Wing found on Reunion part of MH370 wreckage - French prosecutor

The part, known as a flaperon, was found on the shore of the French-governed island on 29 July and Malaysian authorities have said paint colour and maintenance-record matches proved it came from the missing Boeing 777 aircraft.

(File photo)
(File photo)

The piece of wing found on the shore of Reunion Island in the Indian Ocean has been formally identified as part of the wreckage of Malaysian Airlines flight MH370, according to the Paris prosecutor's office.

The part, known as a flaperon, was found on the shore of the French-governed island on 29 July and Malaysian authorities have said paint colour and maintenance-record matches proved it came from the missing Boeing 777 aircraft.

The French prosecutor, who had until Thursday's statement been more cautious on its provenance, said a technician from Airbus Defence and Space (ADS-SAU) in Spain, which had made the part for Boeing, had formally identified one of three numbers found on the flaperon as being the serial number of the MH370 Boeing 777.

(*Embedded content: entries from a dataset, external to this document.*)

First-principles data

At the PBE+D3(BJ) level, WC-type MoN (P-6m2) shows an electronic density of states near the Fermi level (within about 0.2 eV) of 0.541 states/eV per atom, a mean carrier speed at the Fermi energy of 6.342 10⁵ m/s and a structural energy difference relative to the P63mc form of 102.8 meV atom⁻¹.

According to r²SCAN, As₄Mn₃O₁₆Sn (#6) has a largest on-site spin moment of 4.460 μ_B.

At the optB86b-vdW level, Ge₄Si₂Ta₃ (#5) (+1.5% shear strain between [010] and [001]) shows an electronic density of states near the Fermi level (within about 0.2 eV) of 0.385 states/eV per atom.

According to r²SCAN+rVV10, HfSSe (C2/m) (at 4.5 GPa) (remark: without LO-TO splitting) has a highest Γ-point phonon frequency of 329 cm-1.

At the PBE+D3(BJ) level, MoTeSe (R3m) (+2% biaxial strain in the (0001) plane) shows an atomic volume of 22.2 A^3/atom.

At the HSEsol level, ordered Hf₀.₇₅Zr₀.₂₅O₂ (#38) shows a calculated minimum direct energy gap of 6.108 eV.

According to SevenNet-l3i5 (machine-learned potential), Pb3HfTi2O9 (Pmm2) (remark: without LO-TO splitting) has a highest Γ-point phonon frequency of 704 cm-1.

At the GGA-PBE level, hexagonal Mg2Ni (P6222) (+2.4% biaxial strain in the (11-20) plane) shows an atomic volume of 17.7 A^3/atom. When unstrained Mg2Ni (P6222) is measured, the volume is 17.25 Å³/atom (diffraction).

According to WC, Ge₂PbSi (#160) has an electronic density of states near the Fermi level (within about 0.2 eV) of 0.164 states/eV per atom and a mean carrier speed at the Fermi energy of 6.181 10⁵ m/s.

According to GGA-PBEsol, Mo3Cr3Pb2 (R32) has a DOS spin polarization near E_F of 22.93 %.

At the PET-OMat-S (machine-learned potential) level, ordered Si₂.₅Ge₀.₅C₂ (#8) (remark: without LO-TO splitting) shows a highest Γ-point phonon frequency of 886 cm-1.

At the r²SCAN level, NSc₃Te₃ (#189) shows an electronic density of states near the Fermi level (within about 0.2 eV) of 0.048 states/eV per atom.

At the HSE06@PBE level, ordered SnS₁.₂₅Se₀.₇₅ (#8) shows a calculated minimum direct energy gap of 1.290 eV. As measured, SnS1.25Se0.75 (alloy, P-3m1) has an optical gap of 1.71 eV (300 K, piezoreflectance).

At the GGA-PBE level, BGa₃N₈Sc₄ (#6) shows a calculated minimum direct energy gap of 2.302 eV.

According to GGA-PBEsol, ordered Sc₀.₇₅Al₀.₂₅N (#47) has an incompressibility of 220 GPa.

According to HSE06@PBE, LuO₇Si₂Y (#5) (-0.8% biaxial strain in the (001) plane) has a calculated minimum direct energy gap of 6.600 eV.

At the r²SCAN level, MgSO4 (Cmcm) (-1% biaxial strain in the (001) plane) shows an atomic volume of 10.8 A^3/atom. In the lab, unstrained MgSO4 (Cmcm) shows a volume of 10.96 Å³/atom (4 K, diffraction).

According to GGA-PBE, NiPtSi₂ (#31) has an atomic volume of 13.9 A^3/atom.

At the GGA-PBE level, O₆STiY (#149) shows a formation enthalpy of -2.18 eV per atom.

At the PBE+D3 level, cubic perovskite CsF₃Pb (+1.5% biaxial strain in the (001) plane) (remark: doubtful) shows a wavenumber of the lowest-lying optical phonon at the Brillouin zone centre (negative if imaginary) of 20.56 cm-1.

At the LDA level, GaSe (P-6m2) shows an atomic volume of 23.7 A^3/atom. Experimentally, GaSe (P-6m2) has a volume of 24.14 Å³/atom (diffraction).

According to GGA-PBE, As₂Ga₂InSb (#156) has a formation enthalpy of -0.18 eV per atom.

According to LDA, ordered AlP₀.₅As₀.₅ (#160) has a wavenumber of the lowest-lying optical phonon at the Brillouin zone centre (negative if imaginary) of 85.92 cm-1 and a mean clamped-ion dielectric constant of 8.872.

At the MACE-MPA-0 (machine-learned potential) level, CoTe₂Zn (#160) (+3% uniaxial strain along [1-100], other dimensions held) shows a ΔE vs. the undeformed cell of 5.020 meV atom⁻¹ and a uniaxial stress σ (positive in tension) of 2.022 GPa.

According to GGA-PBEsol, InN₂Y (#166) has a static ε_r of 36.3.

At the GGA-PBE level, half-Heusler AsCoZr shows an atomic volume of 16.6 A^3/atom.

At the GGA-PBE level, FeH₆Pb₂ (#225) (remark: doubtful) shows a hole effective mass (harmonic mean over directions) of 4.149 mₑ.

At the SevenNet-l3i5 (machine-learned potential) level, Hf₂O₆Ti (#21) shows a wavenumber of the lowest-lying optical phonon at the Brillouin zone centre (negative if imaginary) of 48.19 cm-1.

According to r²SCAN, Co₃Fe₄Pd (#65) has an electronic density of states near the Fermi level (within about 0.2 eV) of 0.732 states/eV per atom, a DOS spin polarization near E_F of -63.34 % and a largest on-site spin moment of 3.112 μ_B.

At the SCAN level, Al₃AsSb₂ (#8) (remark: doubtful: it includes the strain energy of another functional's geometry) shows a formation enthalpy of -0.31 eV per atom.

According to RPBE, AlAsIn₅P₅ (#156) (+1.6% uniaxial strain along [1-100]) has a calculated minimum direct energy gap of 0.675 eV.

At the GGA-PBEsol level, GaO₆Sr₂Ta (#87) shows a wavenumber of the lowest-lying optical phonon at the Brillouin zone centre (negative if imaginary) of 13.05 cm-1, a mean clamped-ion dielectric constant of 4.561, a directionally averaged long-wavelength refractive index of 2.136 and an optical birefringence (extraordinary minus ordinary) of 0.015.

"It is therefore possible to confirm with certainty that the flaperon found on Reunion island on July 29, 2015 corresponds to the one from flight MH370," the prosecutor said in a statement.

The plane disappeared in March last year en route from Kuala Lumpur to Beijing with 239 passengers and crew on board, most of them Chinese.

The recent discovery of the flaperon, while confirming that the plane crashed into the ocean, has not shed any more light on the location of the crash.

It has also not brought investigators any closer to the crucial flight recorder that could indicate what caused the mysterious disappearance that has baffled aviation experts and given rise to myriad conspiracy theories.